Find a value within nested json dictionary in python

Question:

From the following json, in python, I’d like to extract the value “TEXT”. All the keys are constant except for unknown. Unknown could be any string like “a6784t66” or “hobvp*nfe”. The value of unknown is not known, only that it will be in that position in each json response.

{
  "A": {
    "B": {
      "unknown": {
        "1": "F",
        "maindata": [
          {
            "Info": "TEXT"
          }
        ]
      }
    }
  }
}

one line json

'{"A":{"B":{"unknown":{"1":"F","maindata":[{"Info":"TEXT"}]}}}}'

How would you get the value of “Text”? (I know how to load the json with json.loads)..but I’m not sure how to get the value of “Text”. Thanks.

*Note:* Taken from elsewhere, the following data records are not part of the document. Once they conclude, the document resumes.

Calculated properties

1. CoZrSi<sub>2</sub> (Immm), Hf on the Zr site (14-fold site), 1 in 8: PET-OMat-S (machine-learned potential) substitution energy 0.32 eV
2. SnWS<sub>4</sub>, Al on the Sn site in a sheet, 1 in 6: HSE (remark: doubtful: the cells may differ in a second way, such as a distortion that only some of them made, so their differences needn't come from the stated change) density of states within about 0.4 eV of the Fermi level 0.287 states/eV per atom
First-principles data

PET-OMat-S (machine-learned potential) gives VNbTi2O8 (Pmmm, No. 47) (-1% (001) biaxial strain) a mean atomic volume of 11.0 A^3/atom.

DFT-r2SCAN gives Cd5Th3 (Cmcm, No. 63) a mean atomic volume of 27.0 A^3/atom.

MACE-MPA-0 (machine-learned potential) predicts that Nb2CuNaO6 (R3, No. 146) has a mean atomic volume of 12.1 A^3/atom.

DFT-PBEsol predicts that Pt3Ni3As2 (P-4m2) has a mean atomic volume of 13.4 A^3/atom.

PET-MAD-S 1.6 (machine-learned potential) gives MgPbSe2 (R3m) a mean atomic volume of 32.2 A^3/atom.

MACE-MPA-0 (machine-learned potential) predicts that WSnS4 (Imma) (-3% biaxial strain in the (001) plane) has a mean atomic volume of 21.3 A^3/atom.

DFT-PBE predicts that CoAl (P213) has a mean atomic volume of 12.1 A^3/atom.

DFT-r2SCAN predicts that TiHfN (Pm, No. 6) has a mean atomic volume of 13.8 A^3/atom.

DFT-PBE gives CuSn (R-3m, No. 166) a mean atomic volume of 19.9 A^3/atom. Measurements on CuSn (P63/mmc) find a volume of 19.33 Å³/atom (diffraction).

DFT (LDA) gives Ge2Sc2Te5 (Cm) a mean atomic volume of 27.5 A^3/atom.

MACE-MPA-0 (machine-learned potential) gives Al2SnSiO6 (R3, No. 146) a mean atomic volume of 10.2 A^3/atom.

DFT-PBE gives α-trisilicon tetranitride (P31c, No. 159) (+0.8% (10-10) biaxial strain) a mean atomic volume of 10.8 A^3/atom. In experiments on unstrained Si3N4 (P31c), the volume is 10.49 Å³/atom (diffraction).

DFT (LDA) gives NbTa2TiC4 (Cmmm, No. 65) (-1.6% (001) biaxial strain) a mean atomic volume of 10.3 A^3/atom.

DFT-PBE gives ordered Zr0.5Ti0.5H (Pmm2, No. 25) a mean atomic volume of 11.6 A^3/atom.

DFT-PBE predicts that Al2Cr3WC2 (P3m1, No. 156) has a mean atomic volume of 11.8 A^3/atom.

DFT-PBEsol predicts that t-hafnium(IV) oxide has a mean atomic volume of 10.7 A^3/atom. Experiment gives HfO2 (P21/c) a volume of 11.53 Å³/atom (diffraction).

PET-OMat-S (machine-learned potential) gives CoMn3N (R3m, No. 160) a mean atomic volume of 10.8 A^3/atom.

WC gives ordered Sn0.5Ge0.5 (P-3m1, No. 164) a mean atomic volume of 29.4 A^3/atom.

DFT (LDA) predicts that SnCa6GeO2 (P4/mmm, No. 123) (-1.2% (001) biaxial strain) has a mean atomic volume of 20.2 A^3/atom.

PET-OMat-S (machine-learned potential) predicts that ordered Mg0.5Zn0.5Te (P-4m2, No. 115) has a mean atomic volume of 32.0 A^3/atom.

PBE+D3(BJ) predicts that Bi2O2Se (bismuth oxyselenide) (I4/mmm, No. 139) (+3% strain applied along the [001] axis) has a mean atomic volume of 19.1 A^3/atom. In the lab, unstrained Bi2O2Se (I4/mmm) shows a volume of 18.49 Å³/atom (diffraction).

DFT-PBEsol gives Co (Fm-3m) a mean atomic volume of 10.4 A^3/atom. When it is measured, the volume is 11.17 Å³/atom (diffraction).

DFT-PBEsol predicts that delta-niobium(III) nitride has a mean atomic volume of 10.4 A^3/atom. Measurements on it find a volume of 10.50 Å³/atom (diffraction).

DFT-PBEsol gives CuNaSe (P4/nmm, No. 129) (-1% strain applied along the [110] axis) a mean atomic volume of 18.4 A^3/atom. Measurements on unstrained CuNaSe (P4/nmm) find a volume of 19.11 Å³/atom (diffraction).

First-principles data

Calculations on an Al antisite on the Cu site (Al_{Cu}) in Al3Cu2 (P-3m1) with PBEsol + defect scattering theory (remark: not checked against measurements) yield a direction-averaged residual resistivity per atomic percent in the dilute limit of 4.56 μΩ cm per at.%.

With ωB97M-V//ωB97X-D3(BJ), we obtain for the gas-phase dissociation SH(NEtMe) → S(NEtMe) + H (remark: not checked against measurements) an energy required to break the bond at T = 0 K of 2.91 eV.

Simulation summary

When the palladium nickel telluride PdNiTe4 (space group P2/m) (+6.75% [001]/[010] shear strain) is calculated with N12-SX, the DOS near EF (about ±0.2 eV) is 0.374 states/eV per atom. When intermetallic BaPtIn5 (space group P4/mmm) is calculated with GGA-PBEsol, the DOS near EF (about ±0.2 eV) is 0.380 states/eV per atom, the G_VRH is 32.05 GPa, the Hill-averaged Young's modulus is 80.91 GPa, the elastic tensor component C11 is 112.7 GPa, the elastic tensor component C12 is 29.06 GPa and the elastic tensor component C13 is 34.70 GPa. When ZrAgGa (space group P-6m2) (on the lattice of ZrAgAl) is calculated with LDA (VWN), the DOS near EF (about ±0.2 eV) is 0.704 states/eV per atom and the average vF is 3.677 10⁵ m/s. We ran GGA-PBEsol on LiNbO3-type ZnTiO3 (space group R3c) (-1.5% biaxial strain in the (0001) plane) and found that its minimum optical phonon frequency ω_min at the Γ point (imaginary modes negative) is 129.2 cm^-1, its mean high-frequency relative permittivity is 6.140, its directionally averaged long-wavelength refractive index is 2.478 and its optical birefringence (extraordinary minus ordinary) is -0.109. When InGaTeS5 (space group P1) is calculated with r²SCAN, the static dielectric constant is 14.0. We ran HSE on BN (space group F-43m) and found that its computed E_gap is 5.92 eV. When it is measured, the band gap is 6.4 eV (zincblende, 300 K, indirect). When Si2ClF5 (space group I4mm) is calculated with GGA-PBEsol, the mean high-frequency relative permittivity is 2.128, the directionally averaged long-wavelength refractive index is 1.459 and the optical birefringence (extraordinary minus ordinary) is -0.021. We ran r²SCAN+SOC on Y2PdTe (space group R-3m) and found that its formation enthalpy is -1.19 eV per atom. We ran PET-OMat-S (machine-learned potential) on intermetallic Ta3W2 (space group I4/mmm) and found that its volume is 17.3 Å^3/atom. When ordered HgS0.25Se0.5Te0.25 (space group P-4m2) (in the unit cell of Cd4SSe2Te) is calculated with HSE, the computed E_gap is 0.00 eV. We ran r²SCAN+D4 on ordered In0.2Al0.8P0.6As0.4 (space group Imm2) and found that its formation enthalpy is -0.61 eV per atom. We ran r²SCAN on the strontium palladium antimonide SrPd2Sb (space group R-3m) and found that its resistivity–mean free path product in the basal plane is 11.71 10⁻¹⁶ Ω m² and its c-axis resistivity–mean free path product is 114.5 10⁻¹⁶ Ω m².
Within DFT-HSE06, layered LiMoO2 (R-3m) (at 4 GPa) is found to have a volume of 8.6 Å³ per atom.
Within DFT-r2SCAN, GaSc2In3N6 (P3m1, trigonal) is found to have a volume of 11.7 Å³ per atom.
Al2InP3 (P6322) was studied in DFT-PBEsol, where its volume equals 17.6 Å³ per atom.
PtAu3 (Pmm2) was studied in EAM (force field), where its volume equals 16.5 Å³ per atom.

crystal; space group; case; theory; Em (Cu_i, lowest-barrier path, HSE06) [eV]
La2Zr2O7 pyrochlore; -; -; HSE06 (on a learned potential's structures, which DFT didn't relax again where its forces were small, with any size correction from that potential's own relaxations, and in HSE06's lattice); 1.26
Ce3ThO8; Pm-3m, no. 221; ion: Cu, by: interstitial, directions: 1; a search for hops corrected in HSE06 (with a learned potential, which alone relaxed some or all structures); 2.52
Computed values

Task: estimate the PET-OMAD-S (machine-learned potential) result for full-Heusler AlRu2Ta.
Answer: bulk modulus B0 237 GPa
Simulation summary

## Mo5Cu (space group P4/mmm)
PBEsol results
300 K lattice-scattering resistivity in the basal plane: 44.95 μΩ·cm
phonon resistivity ρph parallel to c at T = 300 K: 34.00 μΩ·cm
dimensionless electron–phonon coupling λel-ph: 1.239
electron mean free path (EMFP) at 300 K: 3.098 nm

## AgAuSn (space group F-43m)
revTPSS results
DOS within ~0.2 eV of EF: 0.365 states/eV per atom
Fermi-surface average of vF: 11.34 10⁵ m/s

## Ba3Hf2O7 (space group I4/mmm), +0.75% biaxial strain in the (100) plane
LDA results
calculated direct band gap: 3.588 eV

## Ag2S3Mo3O16 (space group C2)
r2SCAN results
crystallographic density Dx: 4.189 g/cm3
average nearest-neighbor distance ⟨dNN⟩: 1.699 angstrom
unit-cell edge length a: 10.10 angstrom
b lattice parameter: 11.71 angstrom
cell length c: 7.295 angstrom
angle β between the conventional lattice vectors a and c: 128.2 degrees

## Cs2Te5 (space group C2/m)
r2SCAN results
remark: doubtful: differences from other cells or methods may come from unequal k-meshes, smearings or other settings
mean linear thermal expansivity at 300 K: 32.31 ppm/K
mean Gruneisen parameter ⟨γ⟩ (300 K): 1.371

## NbSi (space group P213)
HISS results
DOS within ~0.2 eV of EF: 0.274 states/eV per atom

## Ge7C (space group Amm2), +0.8% biaxial strain in the (001) plane
PET-MAD-S 1.6 (machine-learned potential) results
volume: 20.0 Å³ per atom

## Sc2Pd4ZnGa (space group P4/mmm)
MS0 results
DOS within ~0.2 eV of EF: 0.496 states/eV per atom

## Ca4MgCdPd4 (space group C2/m)
r2SCAN results
mean nearest-neighbour (NN) distance of magnesium for a coordination number of 4: 2.666 angstrom
mean nearest-neighbour (NN) distance of cadmium for a coordination number of 4: 2.744 angstrom

## Mg3MoP4 (space group Pmn21), +1% [100] uniaxial strain
PET-OMAD-S (machine-learned potential) results
elastic strain energy: 0.182 meV atom⁻¹
σ_uniaxial (tensile > 0): 0.236 GPa

## LiNbO3-type ZnGeO3 (space group R3c)
r2SCAN results
unit-cell edge length a: 5.016 angstrom
cell length c: 13.05 angstrom
crystallographic density Dx: 6.516 g/cm3
average nearest-neighbor distance ⟨dNN⟩: 1.892 angstrom

## K2HgTe (space group Fm-3m)
rMS-RPBEl results
electron band mass: 0.38 mₑ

At the DFT-r2SCAN level, AgCd8 in I4/mmm shows a net magnetic moment μ of 0.0 μ_B/atom.
At the r²SCAN+rVV10 level, B2AsP(101) surface in #122 (remark: may be polar) shows a surface energy γ of 2.2 J/m2.
At the r²SCAN+D4 level, α-As2Se3 shows a net magnetic moment μ of 0.0 μ_B/atom.
At the DFT-r2SCAN level, LuLa2LiSi2O8F2 in #2 shows a net magnetic moment μ of 0.0 μ_B/atom.
At the DFT-r2SCAN level, TaSn2GaO6 in #146 shows a formation energy of -2.1 eV per atom.
According to DFT-HSE06, WN18 in #147 has a theoretical smallest direct gap of 2.73 eV.
At the DFT-r2SCAN level, CuPr2Ge6H3 in #12 shows a D_calc of 5.89 g cm⁻³, a signed distance to the hull of all other phases (positive above) of 175 meV/atom and a DOS at the Fermi level of 0.20 per eV per atom.
According to DFT-HSE06, AlB31N32 in P-43m has a net magnetic moment μ of 0.0 μ_B/atom.
At the DFT-r2SCAN level, W2VTi(110) surface in #225 shows a surface energy γ of 2.7 J/m2.
According to DFT-r2SCAN, Zr6Co5Bi6 in P-4m2 has a net magnetic moment μ of 0.0 μ_B/atom.
At the r²SCAN+U, scaled to measurement level, MgAgPS4 in #82 shows a r²SCAN+U emission energy Eem of Mn²⁺ of 1.70 eV.
According to r²SCAN0, BaY3Si8CN13 in P3 has a net magnetic moment μ of 0.0 μ_B/atom.
According to DFT-r2SCAN, Ru2O2F5 in P-1 has a formation energy of -1.6 eV per atom.
According to DFT-r2SCAN, NiMgCaH4 in #198 has a net magnetic moment μ of 0.0 μ_B/atom.
According to DFT-r2SCAN, Pt9NiMg2 in #123 has an average volume per atom of 15 Å^3/atom.
At the DFT-r2SCAN level, La3Ga3Al2HfO14 in P321 shows a bulk modulus K of 137 GPa.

DFT results

The N interstitial ($\mathrm{N_{i}}$) in monoclinic zirconium(IV) oxide (charge +2, spin 1/2, about C1 symmetry, nucleus: Zr with 7 O at 2.03 to 2.28 Å, 2.96 Å from the atom with the most spin) was studied in hybrid DFT (HSE06) (remark: the isotropic part lacks core polarization), where its b(⁹¹Zr) (axial hf coupling, A∥ = a + 2b) equals -1.89 MHz.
When amorphous aluminum silicon oxynitride (Al0.51Si0.49O1.226N0.346) is calculated with r²SCAN+rVV10 (remark: a learned potential made the glass; this method failed its lab check; its conductivities tend to be low), the Allen-Feldman thermal conductivity at 300 K is 1.19 W/(m K) and the thermal diffusivity at 300 K is 0.551 mm²/s.
We ran r²SCAN+rVV10 on a-S0.36Ge0.34Te0.3 (remark: a learned potential made the glass; this method failed its lab check; its conductivities tend to be low) and found that its Allen-Feldman thermal conductivity at 300 K is 0.149 W/(m K) and its thermal diffusivity at 300 K is 0.116 mm²/s.
When amorphous silicon yttrium oxynitride (Si0.75Y0.25O0.938N0.625) is calculated with r²SCAN+rVV10 (remark: a learned potential made the glass; this method failed its lab check; its conductivities tend to be low), the Allen-Feldman thermal conductivity at 300 K is 0.845 W/(m K) and the thermal diffusivity at 300 K is 0.422 mm²/s.
We ran r²SCAN+rVV10 on amorphous silicon-carbon (73 at.% Si and 27 at.% C, mass density 2.223 g cm⁻³) (remark: a learned potential made the glass; this method failed its lab check; its conductivities tend to be low) and found that its Allen-Feldman thermal conductivity at 300 K is 0.697 W/(m K) and its thermal diffusivity at 300 K is 0.415 mm²/s.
Calculated properties

formula & space group & theory & result \\
\hline
BaZnSn3 & I4mm & DFT (r2SCAN) & E$_f$ -0.40 eV/atom \\
Cs$_4$CdC$_{16}$ & P$\bar{3}$m1 & DFT (r2SCAN) & mass density 2.68 g/cm³; signed distance to the hull of all other phases (positive above) 46 meV atom⁻¹; DOS at E$_F$ 0.23 per eV per atom \\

DFT results

WC gives Zr substituting for Ti in Ti2CN (R-3m) (7.14% Zr) a near-Fermi-level density of states (DOS, window half-width ≈ 0.4 eV) of 0.320 states/eV per atom.
PBEsol+D3 predicts that Ga(In) (q = 0) (site 1 of 2) in In2AlGaO6 (R3) (40-atom cell, chemical potentials of the pure elements) (remark: doubtful: it includes the strain energy of another functional's geometry) has a ΔEf of -0.56 eV.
Simulation summary

vdW-DF2 predicts that YAu2Si2 in I4/mmm (remark: doubtful: it includes the strain energy of another functional's geometry) has a formation energy of -0.2 eV/atom.
As measured, unstrained NaTaO3 (perovskite) has a band gap of 4.0 eV (approximate value). DFT (PBE) gives cubic perovskite NaTaO₃ (sheared by +3% between the [110] and [001] axes) a calculated band gap of 2.3 eV.
r2SCAN meta-GGA gives orthorhombic BaSrHfTiO₆ in Pmmm ((100) in-plane biaxial strain of -2%) a calculated smallest direct gap of 2.941 eV.
DFT-LDA predicts that Sn3SO6 in Cmcm has an electron effective mass of 0.72 m_e.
With SevenNet-l3i5 (machine-learned potential), we obtain for Ti4ZnAs4Se (001) [No. 139] (film thickness 5.1 Å) a surface energy of 0.39 J/m^2.
Calculations on InAgGe2O6 (11-20) [No. 148] (film thickness 10.4 Å) with MACE-MPA-0 (machine-learned potential) yield a surface energy of 0.41 J/m^2.
With GGA-PBEsol, we obtain for nickel-site aluminum (site 4 of 4) in NiRuSi [No. 6] (1 of 8 replaced) an a of 5.027 Å, a cell length b of 3.830 Å, a lattice parameter c of 7.476 Å, an average bond length at the dopant site (13 nearest neighbors) of 2.651 Å and a lattice volume change on a per-atom basis of 1.373 %.
Calculations on a 2D sheet of Sn2TiS6 [No. 12] (1 monolayer) with GLLB-SC yield an electron effective mass m* of 0.82 m0.
With optB88-vdW, we obtain for Si3C2Sn [No. 36] (remark: doubtful: it includes the strain energy of another functional's geometry) a heat of formation of 0.37 eV/atom.
With r²SCAN+D3(BJ), we obtain for the (001) surface of Hg [Im-3m] (3.8 Å film) an electron affinity of 3.29 eV.
Calculations on a 2D sheet of hafnium trisulfide [No. 11] (3 layers thick) with PBE0@PBE yield a calculated minimum direct band gap of 2.727 eV. Experimentally, HfS3 (monoclinic ZrSe3-type, P21/m) has a smallest direct gap of 2.3 eV (nanostructure, UV-vis-NIR absorption).
With r2SCAN meta-GGA, we obtain for a neutral missing hafnium atom in ReHfSi [No. 157] (27 atoms per supercell) a N(E) within ~0.4 eV of EF of 0.474 states/eV per atom.
Calculations on titanium-site hafnium in titanium nitride (1 of 16 replaced) with GGA-PBE yield an a of 4.272 Å, an average bond length at the dopant site (6 nearest neighbors) of 2.169 Å and a lattice volume change on a per-atom basis of 1.651 %.
Calculations on the (110) surface of Heusler Ni2MnSn [Fm-3m] (6.4 Å film) with GGA-PBE yield a N(E) within ~0.2 eV of EF of 0.592 states/eV per atom, an electron spin polarization in an energy window around EF of -18.68 % and a max. atomic spin moment ms of 3.737 μ_B.
With GGA-PBEsol, we obtain for a neutral Ta vacancy (site 1 of 3) in Ta2NbC3 [P-6m2] (36-atom cell, from the pure elements) (remark: doubtful) a ΔEf of 4.64 eV.
With PET-OMAD-S (machine-learned potential), we obtain for silicon-site gallium in WSiC2 [No. 186] (1 of 8 replaced) a substitution energy of 1.26 eV.
With DFT-LDA, we obtain for M'-type yttrium tantalate (010) (film thickness 5.5 Å) an electron affinity of 3.24 eV.
With rVV10, we obtain for SnHfSe2Te2 [No. 10] a mean layer spacing of 6.553 Å.
Calculations on CrB-type VB [Cmcm] with DFT-LDA yield a N(E) within ~0.2 eV of EF of 0.312 states/eV per atom and a Fermi velocity averaged over the Fermi surface of 3.845 10⁵ m/s.
With r²SCAN+rVV10, we obtain for the (110) surface of rock-salt PbTe [Fm-3m] (18.2 Å film) an electron affinity of 3.96 eV. In experiments on PbTe (cubic, Fm-3m), the electron affinity is 4.6 eV (298 K).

Formula & Space group & Case & Functional & Remark & Maximum zone-center phonon frequency (no LO-TO splitting) [cm^-1] & measured \\
\hline
Be$_4$IrGa & F$\bar{4}$3m, no. 216 & - & PBEsol & without LO-TO splitting & 791 & - \\
Na2TeO3 & P321 & - & r2SCAN+D3(BJ) & without LO-TO splitting & 775 & - \\
Ga$_3$PN$_2$ & Cmc2$_1$, no. 36 & constrained to the Ga$_3$AsN$_2$ lattice & r2SCAN & without LO-TO splitting & 587 & - \\
pyrite-type SiO$_2$ & - & - & HSE06 & without LO-TO splitting & 843 & SiO2 (rutile (stishovite), P42/mnm): highest zone-centre phonon 967 cm⁻¹ (Raman scattering) \\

First-principles data

rhombohedral BaTiO₃ (space group R3m), iron substitutional on barium (Fe_Ba); r2SCAN with HSE06 band edges (remark: further charges may be stable); unpaired-spin count for q = +2: 4; unpaired-spin count for q = 0: 4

DFT results

- DyCu4Ag (space group F-43m): DFT-r2SCAN interband ε2 at 0.5 eV 163, interband ε2 at 0.75 eV 54, interband ε2 at 1 eV 21, interband ε2 at 1.25 eV 9.4, interband ε2 at 1.5 eV 11, interband ε2 at 2 eV 22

{"formula": "monoclinic HfO2", "sg": "P21/c", "case": "Ca on Hf's site next to Sr on Hf's site", "xc": "PBE0", "E_b for Ca_Hf^{-2} + Sr_Hf^{-2} -> (Ca_Hf-Sr_Hf)^{-4} (isolated defects minus complex) [eV]": -0.79}
{"formula": "Y3ScO6", "sg": "R-3", "case": "Sc on Y's site", "xc": "r²SCAN with HSE06 band edges", "remark": "further charges may be stable", "zero-phonon line (ZPL) for electron capture at q = +1 [eV]": 5.54, "reorganization energy for electron capture by the q = +1 defect [eV]": 1.20, "avg. phonon energy (e⁻ capture at q = +1) [meV]": 57, "lower bound on the Huang–Rhys factor S for electron capture in charge state +1": 21.0, "classical electron capture barrier for charge state +1 [eV]": 3.91, "luminescence peak if a centre of charge +1 captures an electron radiatively [eV]": 4.34}
{"formula": "tetragonal Ruddlesden–Popper La-4310(101) surface", "case": "outermost layer O, subsurface NiO, O and La", "xc": "r2SCAN meta-GGA", "work function φ [eV]": 4.18}
{"formula": "beta-trisilicon tetranitride", "sg": "P6_3/m, #176", "case": "magnesium on the silicon site neighboring aluminum on the silicon site", "xc": "HSE06 hybrid DFT", "remark": "the host may rearrange around Al_Si–Mg_Si(+1)", "E_b for p-type limit, E_F = E_v (isolated defects minus complex) [eV]": 0.49}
When a Zn atom (bonded to 4 O at 1.91 to 2.13 Å) in amorphous InGaZnO4 of low density (4.75 g/cm³) (defect-free, quenched sample 2) is calculated with r2SCAN with semicore states (remark: such values missed their lab check; a learned potential made the glass), the C_Q(⁶⁷Zn) is 23.5 MHz.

Simulation summary

At the HSE06 level, Au$_{3}$V [P4/mmm, #123] (remark: not the ground state; doubtful) shows a second-order elastic constant C$_{13}$ of 142.9 GPa, a second-order elastic constant C$_{33}$ of 200.2 GPa, a second-order elastic constant C$_{44}$ of 54.72 GPa, a ν$_{H}$ of 0.381, a longitudinal sound velocity v$_{l}$ (polycrystalline) of 3.673 km/s and a S-wave velocity of the polycrystalline material of 1.611 km/s.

(I’m not sure what the best title is.)

Asked By: user1959942

||

Answers:

It is a bit lenghty, but in that example above:

In [1]: import json

In [2]: s = """
   ...: {
   ...:   "A": {
   ...:     "B": {
   ...:       "unknown": {
   ...:         "1": "F",
   ...:         "maindata": [
   ...:           {
   ...:             "Info": "TEXT"
   ...:           }
   ...:         ]
   ...:       }
   ...:     }
   ...:   }
   ...: }"""

In [3]: data = json.loads(s)

In [4]: data['A']['B']['unknown']['maindata'][0]['Info']
Out[4]: u'TEXT'

You basically treat it as a dictionary, passing the keys to get the values of each nested dictionary. The only different part is when you hit maindata, where the resulting value is a list. In order to handle that, we pull the first element [0] and then access the Info key to get the value TEXT.

In the case of unknown changing, you would replace it with a variable that represents the ‘known’ name it will take at that point in your code:

my_variable = 'some_name'
data['A']['B'][my_variable]['maindata'][0]['Info']

And if I would have actually read your question properly the first time, if you don’t know what unknown is at any point, you can do something like this:

data['A']['B'].values()[0]['maindata'][0]['Info']

Where values() is a variable containing:

[{u'1': u'F', u'maindata': [{u'Info': u'TEXT'}]}]

A single-item list that can be accessed with [0] and then you can proceed as above. Note that this is dependent on there only being one item present in that dictionary – you would need to adjust a bit if there were more.

Answered By: RocketDonkey

As you said that unknown was at a fixed place
You can do the following

import json
s=json.loads('{"A":{"B":{"unknown":{"1":"F","maindata":[{"Info":"TEXT"}]}}}}')
i=s["A"]["B"].keys()
x=i[0]   # Will store 'unknown' in x, whatever unknown is
print s['A']['B'][x]['maindata'][0]['Info']    #here x dictionary index is used after B as its value will be the value for unknown

This should do the job, since only the unknown key is really ‘unknown’

Answered By: minocha

You can use a recursive function to dig through every layer and print its value with an indent

def recurse_keys(df, indent = '  '):
    ''' 
    import json, requests, pandas
    r = requests.post(...)  
    rj = r.json() # json decode results query
    j = json.dumps(rj, sort_keys=True,indent=2)            
    df1 = pandas.read_json(j)         
    '''
    for key in df.keys():
        print(indent+str(key))
        if isinstance(df[key], dict):
            recurse_keys(df[key], indent+'   ')
recurse_keys(df1)
Answered By: nagordon